Mimsy Were the Borogoves

Editorials: Where I rant to the wall about politics. And sometimes the wall rants back.

Phase 1: Reforming health care

Jerry Stratton, August 11, 2009

While collecting some interesting links on health care reform, I had an idea for a simpler way of reforming the system—a simpler way that doesn’t require a thousand pages or a complete inability to understand how markets work.

The current reform plans seem to want to expand the way the system currently works by taking all the bad parts—huge organizations deciding on health insurance without involving the actual person receiving health care—and amplifying them. Why not take the good parts and remove the bad parts? The good part is that employers are encouraged to provide health care assistance (usually as health insurance) to their employees. The bad part is that the employer is the customer that insurance companies need to please.

My suggestion for Phase 1 health care reform is to make the customer be the individual who has the insurance and who needs the health care. We can do that without upending the current system.

  1. Turn employer-based health insurance into an employer-based voucher; give employers exactly the same tax breaks for providing the voucher as they get for providing insurance. Have them negotiate for insurance as normal. But at the end of the process, each employee gets a voucher for their share of the cost. They can use this voucher as cash to purchase whatever insurance and care they wish.

    The voucher must be used for health care; a minimum level of insurance for deadly emergencies will be mandated, much in the same way we have a minimum level of car insurance that we require all drivers to have. But the mandated level must be a minimum, purely for catastrophic unforeseen costs, not for general checkups or simple treatments. Employees can use their voucher for that higher level if they wish, but they must not be required to.

    Beyond that minimum level of insurance, the voucher can be used for any health care costs whatsoever. If money is left in the voucher after paying for insurance, then the rest of the voucher can go to out-of-pocket expenses.

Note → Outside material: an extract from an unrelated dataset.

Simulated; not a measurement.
{"series": "WI3* → WI2* + I*, on the clean faces of conductors", "what_changes": "the face", "about": "These values are gathered from the members' own records, and the series may have further members that aren't given here. A pair of members is compared in the methods that have both. The methods disagree on it if two put it in opposite orders, each by more than any stated margin, and it's otherwise too close to tell if one is within that margin. Signs are counted likewise. A percentage is null where the mean size is within the margin. Agreement between methods doesn't show that they're right.", "quantities": [{"quantity": "the reaction's energy, in eV", "methods_and_checks": ["Plane-wave PAW DFT. rev-vdW-DF2 made the structures and vibrations, from starts that learned potentials proposed, and r²SCAN+rVV10, optB88-vdW and RPBE are single points on those structures. optB88-vdW is close kin to rev-vdW-DF2, so their agreement shows little, and RPBE has no dispersion, so it binds large fragments too weakly. A star marks what is adsorbed. Each fragment is alone in its cell on a clean face, where a film that grows is crowded and rough. Energies are electronic, with no zero-point energy unless they say so. Against 9 binding energies of H, O and small molecules on Ru, Rh and Ir, derived from measurements, the mean absolute error was 0.33 eV (29% of the mean size) in rev-vdW-DF2, 0.49 (43%) in r²SCAN+rVV10, 0.33 (29%) in optB88-vdW and 0.29 (25%) in RPBE. In rev-vdW-DF2, all of them were too strong. RPBE's error is mostly that of NH₃ and two alkanes, which it binds too weakly or not at all. In rev-vdW-DF2, 7 differences between them of over 0.2 eV (0.61 on average) were 25% off, and 100% had the right sign. So rev-vdW-DF2 missed our pass mark (0.2 eV and 25%, with differences under 50% off and 85% right in sign). Trends between faces are barely tested. No measured case had a halogen, a precursor or a large ligand, or was on Mo or a compound. In all 26 whole reactions that were checked against tabulated enthalpies (of metal halides, carbonyls and RuO₄), all four methods put the way from the gaseous precursor to the film too far uphill, by a mean 1.6 to 1.9 eV a molecule (47% to 57% of the mean size). Their spread doesn't show this error, and how it's shared among the steps is unknown."], "members": [{"member": "W(110)", "rev-vdW-DF2": -0.42, "r²SCAN+rVV10": -0.46, "optB88-vdW": -0.33, "RPBE": -0.16}, {"member": "tetragonal WSi₂(112)", "rev-vdW-DF2": -0.16, "r²SCAN+rVV10": -0.27, "optB88-vdW": -0.19, "RPBE": -0.36}], "agreement": {"margin": 0.05, "all methods but RPBE": {"on_each_member's_sign": {"agree": 2, "disagree": 0}, "on_each_pair's_order": {"agree": 1, "disagree": 0}}, "all methods": {"on_each_member's_sign": {"agree": 2, "disagree": 0}, "on_each_pair's_order": {"agree": 0, "disagree": 1}}, "r²SCAN+rVV10 against rev-vdW-DF2": {"on_each_member's_sign": {"agree": 2, "disagree": 0}, "on_each_pair's_order": {"agree": 1, "disagree": 0}, "mean_difference": -0.075, "mean_absolute_difference_as_percent_of_the_mean_size": 25.9, "mean_absolute_difference_in_changes_between_members_as_percent_of_their_mean_size": 26.9}, "optB88-vdW against rev-vdW-DF2": {"on_each_member's_sign": {"agree": 2, "disagree": 0}, "on_each_pair's_order": {"agree": 1, "disagree": 0}, "mean_difference": 0.03, "mean_absolute_difference_as_percent_of_the_mean_size": 20.7, "mean_absolute_difference_in_changes_between_members_as_percent_of_their_mean_size": 46.2}, "RPBE against rev-vdW-DF2": {"on_each_member's_sign": {"agree": 2, "disagree": 0}, "on_each_pair's_order": {"agree": 0, "disagree": 1}, "mean_difference": 0.03, "mean_absolute_difference_as_percent_of_the_mean_size": 79.3, "mean_absolute_difference_in_changes_between_members_as_percent_of_their_mean_size": 176.9}}}, {"quantity": "the barrier, as the rise from the reactants to the highest of them, the top and the products, in eV", "methods_and_checks": ["Plane-wave PAW DFT. rev-vdW-DF2 made the structures and vibrations, from starts that learned potentials proposed, and r²SCAN+rVV10, optB88-vdW and RPBE are single points on those structures. optB88-vdW is close kin to rev-vdW-DF2, so their agreement shows little, and RPBE has no dispersion, so it binds large fragments too weakly. A star marks what is adsorbed. Each fragment is alone in its cell on a clean face, where a film that grows is crowded and rough. Energies are electronic, with no zero-point energy unless they say so. Against 15 barriers of small molecules on Ru, Rh, Ir and NiAl, derived from measurements (three are those of functionals that match molecular beams, one of them RPBE), the mean absolute error was 0.41 eV (46% of the mean size) in rev-vdW-DF2, 0.50 (55%) in r²SCAN+rVV10, 0.35 (39%) in optB88-vdW and 0.16 (18%) in RPBE. On average rev-vdW-DF2 put the 7 from the gas 0.56 eV (77%) too low, the 5 splittings on the surface 0.29 eV (31%) too low and the 3 recombinations 0.28 eV (22%) too high. In rev-vdW-DF2, 29 differences between them of over 0.2 eV (0.87 on average) were 58% off, and 86% had the right sign. So rev-vdW-DF2 missed our pass mark (0.2 eV and 25%, with differences under 50% off and 85% right in sign). RPBE met it. Trends between faces are barely tested. No measured case had a halogen, a precursor or a large ligand, or was on Mo or a silicide. In all 26 whole reactions that were checked against tabulated enthalpies (of metal halides, carbonyls and RuO₄), all four methods put the way from the gaseous precursor to the film too far uphill, by a mean 1.6 to 1.9 eV a molecule (47% to 57% of the mean size). Their spread doesn't show this error, and how it's shared among the steps is unknown."], "members": [{"member": "W(110)", "note": "The W–I distance is already 3.57 Å in the minimum before this saddle, as such a bond is stretched in the reactant too. ", "rev-vdW-DF2": 0.25, "r²SCAN+rVV10": 0.3, "optB88-vdW": 0.23, "RPBE": 0.27}, {"member": "tetragonal WSi₂(112)", "rev-vdW-DF2": 0.06, "r²SCAN+rVV10": 0.03, "optB88-vdW": 0.05, "RPBE": 0.0}], "agreement": {"margin": 0.05, "all methods but RPBE": {"on_each_member's_sign": {"agree": 1, "disagree": 0, "too_close_to_tell": 1}, "on_each_pair's_order": {"agree": 1, "disagree": 0}}, "all methods": {"on_each_member's_sign": {"agree": 1, "disagree": 0, "too_close_to_tell": 1}, "on_each_pair's_order": {"agree": 1, "disagree": 0}}, "r²SCAN+rVV10 against rev-vdW-DF2": {"on_each_member's_sign": {"agree": 1, "disagree": 0, "too_close_to_tell": 1}, "on_each_pair's_order": {"agree": 1, "disagree": 0}, "mean_difference": 0.01, "mean_absolute_difference_as_percent_of_the_mean_size": 25.8, "mean_absolute_difference_in_changes_between_members_as_percent_of_their_mean_size": 42.1}, "optB88-vdW against rev-vdW-DF2": {"on_each_member's_sign": {"agree": 1, "disagree": 0, "too_close_to_tell": 1}, "on_each_pair's_order": {"agree": 1, "disagree": 0}, "mean_difference": -0.015, "mean_absolute_difference_as_percent_of_the_mean_size": 9.7, "mean_absolute_difference_in_changes_between_members_as_percent_of_their_mean_size": 5.3}, "RPBE against rev-vdW-DF2": {"on_each_member's_sign": {"agree": 1, "disagree": 0, "too_close_to_tell": 1}, "on_each_pair's_order": {"agree": 1, "disagree": 0}, "mean_difference": -0.02, "mean_absolute_difference_as_percent_of_the_mean_size": 25.8, "mean_absolute_difference_in_changes_between_members_as_percent_of_their_mean_size": 42.1}}}]}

    The voucher must be fully under the control of the employee. The employee cannot sign the rights back to their employer. Employers can still negotiate with insurance providers (and perhaps will be required to in the same way they are now initially), but they cannot force employees to use a particular provider. Each employee’s share will go to the employee and then to the insurance and/or health care of their choice.

    Current providers may well continue dealing with employers rather than employees, but the incentive now exists for other companies to cater to individual needs instead. Employees will have the option of going elsewhere. When they switch jobs they’ll be able to keep their current insurance if they wish. They’ll even be able to keep their current insurance if they choose to become self-employed. Voucher or cash, it’s all the same to the insurance company.

  2. Create a simple health insurance oversight board (or piggyback on existing boards) similar to the SEC and the FDIC. Its sole purposes are:

    1. ensure that insurance providers are viable, in the same way that federal oversight ensures that banks are viable;
    2. ensure that insurance providers live up to their promises;
    3. create plain-English terms for insurance providers to use to describe their insurance; these terms will be legally binding when used;
    4. require that insurance providers use plain-English contracts, and that the plain-English version is the binding version;
    5. recommend fair lawsuit reforms so that good doctors aren’t required to get exorbitant insurance coverage on their own.

This plan shouldn’t require a thousand pages; it should require no more than a few pages to place employer health care dollars directly under the control of employees.

By increasing competition for the actual people who need health care, this system should either decrease costs or increase choices, or more likely both. And any benefits that arise from the new system will be available to anyone, not just people receiving the vouchers: to insurance companies and health care providers, the vouchers are the same as cash, and there’s no benefit to them to only accept voucher customers.

Phase 1 will not create vast new bureaucracies; nor will it upend people’s current health care (except in the sense of making it less expensive, better, or both). Whatever incentive employers have to provide health care, they’ll have the same incentive to provide health care vouchers.

If Phase 1 works, then we can look at providing health care vouchers to people who don’t currently receive them—and we will do so in a market that is geared to accept individuals. Phase 2 might well look like the food stamp program, or some other program that we know works.

If Phase 1 doesn’t work, we can go right back to the current way of doing things; all of the parts are still in place. But more likely, once a system is in place that encourages individual choice, lower prices, and personalized care, the sky’s the limit with phase 2.

Our employer-based health insurance experiment has had too many dangerous unintended side effects. The person who needs health care is no longer the customer; the amount of health insurance they get and how they can use it is decided by two organizations that don’t necessarily have their needs at heart, and don’t know them even if they do. Because health insurance providers are vying for the big plumb of employer health care, individually-tailored insurance is harder to find and more expensive.

It’s important to remember that there is no such thing as non-market economics. Everything is the market. The only question is, who is the customer and who is the seller? The seller will alter their business plan to make more money from the customer. If the customer is government bureaucrats, then that’s who the seller—in this case, the insurance industry and the health care industry—will cater to.

What we need is a system that ensures that the customer is the person who needs the health care/insurance, lets people get fully customized levels of insurance and care while retaining their employer care, and puts the market to work making insurance less expensive for people who don’t have employer care.